Even leaving that aside, Hunt’s case is untenable when the government is currently adopting a whole raft of measures with careless abandon which cost vastly more that the NHS sum at issue. Thus Osborne in his speech to the Tory conference last week hurriedly announced (as a last-minute effort to counter the popularity of Ed Miliband’s conference proposals) a married couple’s allowance and a freeze on fuel duty. That will cost over £2bn, far more than is necessary to pay NHS staff their minimalist due.

Even more insulting, in order to privatise Royal Mail, the government which is supposed to be trying to reduce its debt has gratuitously taken on to its books the £12bn Royal Mail pension fund deficit as well as selling the public service at well below the market price. That means if the share price hits 450p, the government is deliberately foregoing about £1.2bn (the difference between the maximum £3.3bn value put on by the government and the likely value the market would place on it of £4.5bn).

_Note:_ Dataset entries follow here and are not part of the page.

Computed values

With PBE, we obtain for B substituting for C (site 1 of 4) in 8H-SiC (P63mc) (3.12% B) a unit-cell parameter a of 3.100 Å, a c-axis length of 20.33 Å, an average bond length at the dopant site (4 nearest neighbors) of 1.958 Å and a relative change in volume per atom of 0.700 %.
With LDA (VWN), we obtain for the (11-20) face of ordered Ba0.5Sr0.5F2 (R-3m) (8.6 Å film) (remark: doubtful: it includes the strain energy of another functional's geometry) an E_surf of 0.55 J/m².
With r2SCAN, we obtain for ordered LiMg0.5Hg0.5 (P4/mmm) a mean atomic volume of 18.6 Å³/atom.
Calculations on the (0 1 0) face of hafnium orthosilicate (HfSiO4) (Cmmm) (6.5 Å film) with PBEsol yield an electron affinity (EA) of 5.22 eV.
Computed values

Compound, Method, Remark, κAF at 100 K [W/(m·K)], κAF at 150 K [W/(m·K)], κAF at 200 K [W/(m·K)], κAF at 250 K [W/(m·K)], κAF at 400 K [W/(m·K)], κAF at 500 K [W/(m·K)]
glassy Ga19As36Se45, r2SCAN+rVV10, a learned potential made the glass; this method failed its lab check; its conductivities tend to be low, 0.156, 0.169, 0.174, 0.177, 0.180, 0.180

First-principles data

Q: What does diffusion Monte Carlo on cohesion (with LDA's fixed nodes, against r²SCAN) give for cubic Cs₂O in Fm3̄m?
A: The cohesive energy correction ΔE_coh from diffusion quantum Monte Carlo is 0.05 eV/atom.

Task: estimate the diffusion Monte Carlo on cohesion (with LDA's fixed nodes) result for LiCaN in Pnma.
Answer: DMC cohesive energy 3.46 eV/atom

Task: estimate the DFT (r2SCAN) result for the cubic Ti₄Os₃Be(211) surface in Im3̄m.
Answer: surface energy σ 3.12 J m-2

Q: What does DFT (r2SCAN) give for cubic Co₃SnB in Pm3̄m?
A: The site magnetic moment (max.) is 1.01 μB, the spontaneous magnetization is 0.57 T, the absolute value of the spin polarization at EF is 14 % and the E(lowest non-FM order) − E(FM) is 18 meV per magnetic atom.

As it happens, that is exactly the sum which would pay NHS staff their increase which would anyway still not compensate them for the extra pressure of work put on them by the big cuts in NHS funding. Nor would it deal with a situation where NHS personnel have been forced to take a real terms 12% cut in their pay in recent years, while senior managers have enjoyed a pay increase of 13% since 2009. Yet even that minute pay increase is now being stolen away from them by Hunt.

Even more flagrant is the £130bn which Osborne is now bringing on stream to fund his Help to Buy scheme which is widely predicted to be generating, not sustainable growth, but yet another housing bubble. Osborne is even bringing forward to this week the stage 2 of this ill-fated scheme in order to kickstart growth at any cost. Obviously paying NHS staff even a shadow of a fair wage is for Osborne a bridge much too far, though spending a hundred times more can be readily afforded if it creates even a sliver of a chance of winning the next election.